● Assignment
Going by the text on non-Newtonian fluids, please explain in one or two sentences why studying the flow of these fluids is important.

A non-Newtonian fluid is one whose flow curve (shear stress versus shear rate) is nonlinear or does not pass through the origin, i.e. where the apparent viscosity, shear stress divided by shear rate, is not constant at a given temperature and pressure but is dependent on flow conditions such as flow geometry, shear rate, etc. and sometimes even on the kinematic history of the fluid element under consideration.

The study of non-Newtonian fluid flow is important due to the nonlinear fluid rheology which is of special interest and has practical applications in industry and engineering. Several fluid models have been suggested to disclose the nature of non-Newtonian fluids. Among them is the differential type. The differential type fluid model has a simplest subclass known as the second-grade fluid, which describes the normal stress differences but cannot predict the shear thinning/thickening phenomena. However, the third-grade fluid model is capable of predicting both the normal stresses and the shear thinning/thickening phenomena, the most important rheological properties of blood. In [4] , the study of the steady flow of an incompressible, third-grade fluid in helical screw rheometer (HSR) was conducted by “unwrapping or flattening” the channel, lands, and the outside rotating barrel. In [5] , the authors considered steady boundary layer axisymmetric flow of third-grade fluid over a continuously stretching cylinder in the presence of magnetic field. They used homotopy analysis method (HAM) to solve the differential equations.

● Given information
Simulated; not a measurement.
{"material": "amorphous Hf₅₆Lu₄₄ oxide", "family": "amorphous high-κ oxides", "design": {"base": "Hf", "second": "Lu", "second_percent": 44, "third": null, "third_percent": 0, "fourth": null, "fourth_percent": 0, "nitrogen": 0}, "nominal_atomic_percent": {"Hf": 20.14, "Lu": 15.83, "O": 64.03}, "method": "One cell of this glass, which learned potentials quenched from the melt and DFT then relaxed. One cell's values scatter about the glass's. Springs kept the hot anions from pairing. So fast a quench leaves more disorder than a real glass has, and the composition may really crystallise or unmix. VASP then calculated the cells in r²SCAN+rVV10 at one k-point, without spin. A cell counts as relaxed if no force is over 0.15 eV/Å. A learned potential proposes how the ions follow a strain or a field, and directions in which it slides are pinned. That can leave one cell's modulus a fifth too high. The moduli are Voigt's averages, an upper bound. Neighbours are counted within 1.32 times the cation's usual distance to its three nearest anions, and their means are over the cations. The mean bond length averages each kind of bond's median. The formation energy is from the elements' crystals and molecules, whose runs had their own cutoff and k-meshes, with no correction. The electrons' responses are plain r²SCAN's. The spectrum is of independent electrons on a finer mesh, with the empty bands raised by HSE06's shift. Tauc's line is fitted where α is 30,000 to 200,000 per cm, and no gap is given where it ends well below the cells' lowest transitions. The index is at 633 nm, from ε∞ in a finite field, with that spectrum's dispersion.", "check_against_measurements": {"summary": "Against measurements on dense films and bulk glasses of oxides and oxynitrides, this method's mean error, and its root-mean-square error in a change, were: density 1% low and 5% (45 cases); Young's modulus 18% low and 21% (29 cases); index 1% high and 3% (34 cases); dielectric constant κ 3% low and 37% (76 cases); Tauc gap 13% low and 23% (31 cases, and 1 with no value). Over amorphous materials of all sorts, they were 1% high and 2% for 50 bond lengths, and 1% high and 13% for 53 coordination numbers. No formation energy or thermal conductivity was compared.", "properties": {"density": {"bar": "met", "least_change_taken_as_resolved": "12%"}, "Young's modulus": {"bar": "missed, with an error in a change of 21% (23% among films), against a bar of 11% and 64% for predicting no change", "least_change_taken_as_resolved": "26%"}, "refractive index": {"bar": "missed, with an error in a change of 4.1% among films, against a bar of 3.5% and 19% for predicting no change", "least_change_taken_as_resolved": "7%"}, "dielectric constant κ": {"bar": "missed, with an error in a change of 37% (45% among films), against a bar of 15% and 90% for predicting no change", "least_change_taken_as_resolved": "57%"}, "Tauc gap": {"bar": "missed, with an error in a change of 23%, against a bar of 9% and 39% for predicting no change", "least_change_taken_as_resolved": "26%"}, "mean bond length": {"bar": "missed, with an error in a change of 2.7% among films, against a bar of 2% and 22% for predicting no change", "least_change_taken_as_resolved": "4%"}, "mean coordination number": {"bar": "missed, with an error in a change of 13% (15% among films), against a bar of 10% and 69% for predicting no change", "least_change_taken_as_resolved": "17%"}}}, "atoms_in_the_cell": {"Hf": 21, "Lu": 16, "O": 66}, "density_g_per_cm3": 9.552, "youngs_modulus_gpa": 155.351, "mean_coordination": 6.27, "mean_bond_length_angstrom": 2.159, "formation_energy_ev_per_atom": -3.763, "static_dielectric_constant": 18.207, "refractive_index": 2.063, "tauc_gap_ev": 5.352, "bulk_modulus_gpa": 141.265, "shear_modulus_gpa": 58.992, "electronic_dielectric_constant": 4.134, "hse06_gap_between_levels_at_gamma_ev": 5.046, "failures": [], "structure_from_the_learned_potential": {"cubic_cell_side_angstrom": 11.095, "positions_angstrom": {"Hf": [[10.167, 6.962, 8.36], [2.54, 3.7, 1.997], [1.228, 10.058, 7.615], [4.067, 0.844, 2.731], [4.621, 2.769, 10.476], [6.714, 8.865, 2.969], [3.176, 7.596, 6.624], [4.248, 10.404, 9.323], [1.542, 4.656, 6.131], [9.344, 9.724, 6.263], [7.924, 5.853, 3.358], [8.071, 4.072, 6.642], [2.108, 1.935, 7.884], [1.43, 0.923, 11.065], [1.954, 7.202, 9.762], [10.571, 7.103, 4.934], [6.797, 0.168, 0.633], [1.927, 9.554, 4.248], [6.552, 3.133, 2.111], [10.899, 1.636, 4.923], [1.026, 6.37, 2.469]], "Lu": [[7.196, 7.256, 6.231], [7.106, 0.968, 8.338], [9.571, 6.731, 0.693], [4.9, 10.456, 6.151], [4.466, 6.33, 3.888], [4.788, 5.055, 7.393], [7.316, 4.757, 9.646], [5.058, 5.97, 0.721], [3.939, 9.092, 1.11], [10.162, 10.72, 2.619], [9.859, 3.136, 1.459], [10.6, 3.946, 9.419], [10.092, 9.992, 9.964], [4.664, 2.56, 5.295], [7.533, 0.91, 4.991], [7.047, 8.552, 9.529]], "O": [[5.91, 1.255, 6.477], [6.449, 6.634, 10.313], [1.023, 3.188, 4.93], [7.886, 1.84, 1.083], [2.935, 10.164, 2.647], [3.375, 5.594, 5.719], [0.558, 8.262, 3.444], [3.234, 3.268, 6.815], [6.434, 9.901, 4.695], [6.174, 4.019, 5.851], [3.487, 0.377, 7.784], [6.862, 5.647, 7.626], [5.232, 1.708, 1.151], [6.173, 4.007, 0.267], [8.295, 3.976, 2.737], [5.484, 10.44, 2.127], [10.255, 1.718, 2.96], [0.646, 7.23, 0.703], [3.845, 3.025, 3.336], [5.533, 0.959, 9.843], [7.86, 7.31, 1.957], [0.481, 8.466, 8.974], [3.2, 7.899, 4.529], [9.228, 5.178, 8.224], [3.029, 10.61, 10.941], [3.578, 4.21, 0.416], [0.964, 0.821, 6.571], [5.305, 3.797, 8.967], [5.063, 7.464, 6.724], [6.501, 7.094, 4.257], [5.965, 5.073, 2.685], [3.448, 7.307, 11.046], [0.987, 5.805, 4.482], [5.593, 9.536, 10.796], [8.685, 5.68, 5.352], [3.859, 0.585, 4.688], [9.18, 4.748, 11.027], [7.997, 10.676, 10.065], [8.861, 8.25, 4.868], [9.997, 6.281, 2.93], [2.434, 1.676, 1.613], [11.066, 10.744, 0.647], [0.773, 3.511, 7.752], [0.243, 8.851, 6.013], [8.047, 10.152, 1.947], [1.088, 0.28, 9.175], [9.429, 11.016, 4.707], [5.777, 9.776, 8.131], [2.911, 8.828, 8.557], [0.156, 6.293, 6.753], [0.655, 4.411, 1.876], [2.815, 6.201, 8.176], [0.759, 0.038, 3.987], [8.011, 2.926, 8.369], [5.135, 7.718, 2.203], [8.601, 8.141, 7.578], [10.282, 10.369, 7.896], [0.345, 5.889, 9.58], [9.033, 2.522, 5.64], [0.019, 2.428, 10.88], [9.179, 7.983, 10.117], [7.913, 10.899, 6.833], [2.968, 5.729, 2.457], [2.756, 2.205, 9.818], [6.133, 1.842, 3.64], [2.721, 9.608, 6.174]]}}, "structure_relaxed_by_dft": {"cubic_cell_side_angstrom": 10.975, "positions_angstrom": {"Hf": [[10.127, 7.072, 8.156], [2.532, 3.604, 2.119], [1.181, 10.079, 7.502], [4.176, 0.782, 2.773], [4.587, 2.689, 10.395], [6.771, 8.68, 3.06], [2.695, 7.487, 6.655], [4.175, 10.155, 9.228], [1.566, 4.495, 5.899], [9.129, 9.797, 6.102], [7.88, 5.695, 3.343], [8.202, 4.324, 6.512], [2.011, 1.954, 7.938], [1.4, 0.891, 0.087], [1.851, 7.135, 9.797], [10.409, 7.145, 4.802], [6.794, 0.119, 0.679], [1.892, 9.379, 4.194], [6.377, 3.062, 2.184], [10.929, 1.693, 4.757], [1.047, 6.267, 2.443]], "Lu": [[6.622, 7.619, 6.311], [7.062, 1.202, 8.33], [9.465, 6.652, 0.618], [4.81, 10.53, 6.14], [4.445, 6.317, 4.037], [4.553, 5.033, 7.466], [7.207, 4.746, 9.516], [5.012, 5.862, 0.846], [3.963, 8.955, 1.147], [10.024, 10.405, 2.705], [9.708, 3.049, 1.404], [10.344, 3.885, 9.218], [9.995, 10.022, 9.846], [4.549, 2.74, 5.26], [7.55, 1.545, 5.146], [6.985, 8.46, 9.453]], "O": [[5.738, 1.451, 6.558], [6.303, 6.565, 10.168], [1.457, 3.055, 4.536], [7.823, 1.802, 1.044], [3.015, 9.994, 2.723], [3.51, 4.902, 5.428], [0.449, 8.236, 3.271], [3.26, 3.154, 7.011], [6.09, 9.35, 4.874], [6.623, 3.68, 5.466], [3.271, 0.273, 7.792], [6.669, 5.624, 7.375], [5.221, 1.567, 1.08], [6.127, 3.932, 0.31], [8.183, 3.772, 2.828], [5.536, 10.24, 2.189], [10.364, 1.653, 2.808], [0.701, 7.161, 0.658], [4.214, 2.979, 3.105], [5.381, 0.876, 9.624], [7.673, 7.095, 1.877], [0.463, 8.491, 8.933], [2.642, 7.469, 4.584], [9.096, 5.375, 8.115], [2.941, 10.391, 10.803], [3.538, 4.106, 0.491], [0.966, 0.901, 6.495], [5.39, 3.627, 8.849], [4.571, 7.046, 6.358], [6.574, 6.883, 4.353], [5.903, 5.004, 2.747], [3.43, 7.188, 0.018], [0.741, 5.602, 4.394], [5.553, 9.434, 10.692], [8.873, 5.797, 5.251], [3.77, 0.772, 4.709], [9.024, 4.681, 10.883], [7.88, 10.627, 9.895], [8.812, 8.511, 4.397], [9.872, 6.232, 2.782], [2.466, 1.591, 1.707], [10.951, 10.568, 0.733], [0.684, 3.509, 7.509], [0.156, 8.852, 5.942], [8.03, 9.913, 1.858], [0.96, 0.301, 9.147], [9.24, 0.258, 4.672], [5.598, 9.254, 7.918], [2.8, 8.66, 8.452], [0.573, 6.481, 6.673], [0.674, 4.363, 1.786], [2.785, 6.05, 8.204], [0.722, 10.911, 4.044], [8.231, 3.027, 8.279], [5.085, 7.615, 2.348], [8.51, 8.105, 7.282], [10.093, 10.377, 7.737], [0.265, 5.873, 9.442], [9.344, 2.828, 5.596], [10.947, 2.362, 10.682], [9.085, 7.959, 9.922], [7.662, 10.93, 6.734], [2.972, 5.612, 2.538], [2.694, 2.175, 9.835], [6.171, 1.516, 3.56], [2.708, 9.496, 6.074]]}}, "run_times": ["melt and quench on the learned potential PET-MAD-S 1.6 (with VASP's single points, to correct its pressure), 6 runs (100 to 103 atoms): 9,512 to 12,890 s each on 4 vCPUs (AMD EPYC).", "r²SCAN+rVV10 relaxation in VASP, 6 runs (100 to 103 atoms): 1,650 to 9,046 s each on 16 vCPUs (AMD EPYC, Intel Xeon).", "r²SCAN response to a field in VASP, 4 runs (100 to 103 atoms): 1,679 to 4,085 s each on 16 vCPUs (AMD EPYC, Intel Xeon).", "r²SCAN+rVV10 force constants in VASP, 4 runs (100 to 103 atoms): 1,022 to 2,123 s each on 16 vCPUs (AMD EPYC).", "r²SCAN+rVV10 elastic constants in VASP, 6 runs (100 to 103 atoms): 1,650 to 4,106 s each on 16 vCPUs (AMD EPYC, Intel Xeon).", "HSE06 levels in VASP, 4 runs (100 to 103 atoms): 619 to 1,090 s each on 16 vCPUs (AMD EPYC, Intel Xeon).", "r²SCAN optical spectrum in VASP, 4 runs (100 to 103 atoms): 948 to 1,807 s each on 16 vCPUs (AMD EPYC, Intel Xeon)."]}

● Response area
The study is important due to the nonlinear fluid rheology, which is of special interest and has practical applications in industry and engineering.